The exhibit at the midtown Manhattan museum features five flat-screen televisions running a loop of classic cartoons, with Popeye proclaiming, "I yam what I yam." He's joined by the usual cast of sidekicks: love interest Olive Oyl, nemesis Bluto, the ever-indigent Wimpy and baby Swee' Pea.
Popeye was launched in 1929, debuting in a minor role in the comic strip THIMBLE THEATER. The sailor was an immediate hit with readers, and artist E.C. Segar converted him into the star of the strip within two years. Several of the THIMBLE THEATER strips, including one from the Dec. 12, 1931, New York Evening Journal, are on display.
The Max Fleischer short films, 109 in all, propelled the spinach-eating soldier into icon status in 1933. Spinach consumption in the United States jumped 33% during the 1930s.

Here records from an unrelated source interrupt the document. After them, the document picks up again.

Crystal & Space group & Theory & Predicted band gap [eV] \\
\hline
CaTaGe3 & P63/mmc & ML-r2SCAN & 0.00 \\
Sr$_2$MnZn$_4$Ga$_3$ & #115 & ML-r2SCAN & 0.00 \\
HfPt$_6$Al & #123 & ML-r2SCAN & 0.00 \\
SrVS$_3$ & #36 & ML-r2SCAN & 0.26 \\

# Properties predicted by machine learning for possibly hypothetical materials (not simulated directly)

K2IrF6 [P-3m1] was studied in ML-r²SCAN, where its longitudinal sound velocity equals 3.22 km/s.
ML estimates for materials that may not exist (not simulated directly):

SnSc2O5 [P6_3/mmc, no. 194] was studied in an ML model of a calculation of effective masses (r²SCAN on HSE06's structure, without spin-orbit coupling), where its ⟨mh*⟩ equals 2.14 mₑ.

Within ML-r2SCAN, Li7P3S11 [P-1, no. 2] is found to have an effective mass of a hole (m*h) of 2.45 mₑ.

PrNa2TeH5 [C2/c, no. 15] was studied in ML-r2SCAN, where its effective mass of a hole (m*h) equals 0.94 mₑ.

Within ML-r²SCAN+rVV10, Si13H14O2Se2 [F-43c, no. 219] is found to have an effective mass of a hole (m*h) of 3.5 mₑ.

Surrogate-model predictions (not simulated directly):

formula & symmetry & system & theory & formation energy E$_{f}$ [eV] \\
\hline
CsGaO$_{8}$Ti$_{3}$ & No. 8 & neutral O vacancy (V$_{O}$), at the O-rich extreme & ML-DFT (r2SCAN) & 4.74 \\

In the 1950s, the Fleischer cartoons arrived on television and created a whole new generation of Popeye fans. New POPEYE cartoons, produced by Hanna-Barbera, debuted in the 1970s, although that incarnation was more politically correct: He didn't smoke a pipe, and was far less likely to pound Bluto into a pulp.
"I've never read anywhere why spinach was chosen," said curator Monush. "Maybe it was something that Segar liked. Or hated. Maybe it was just a big joke."
Popeye is known in Denmark as Skipper Skraek and in Italy as Bracchio Di Ferro (Iron Arm).
The retrospective also features a variety of Popeye memorabilia, from comic books to an original 1933 production cell to the "Official Popeye Pipe," still in its original package with the promise "It toots!"
"Well, Blow Me Down!: 75 Years of Popeye" runs through Jan. 30, 2005. Admission is $10 for adults, $8 for senior citizens and $5 for children under 14.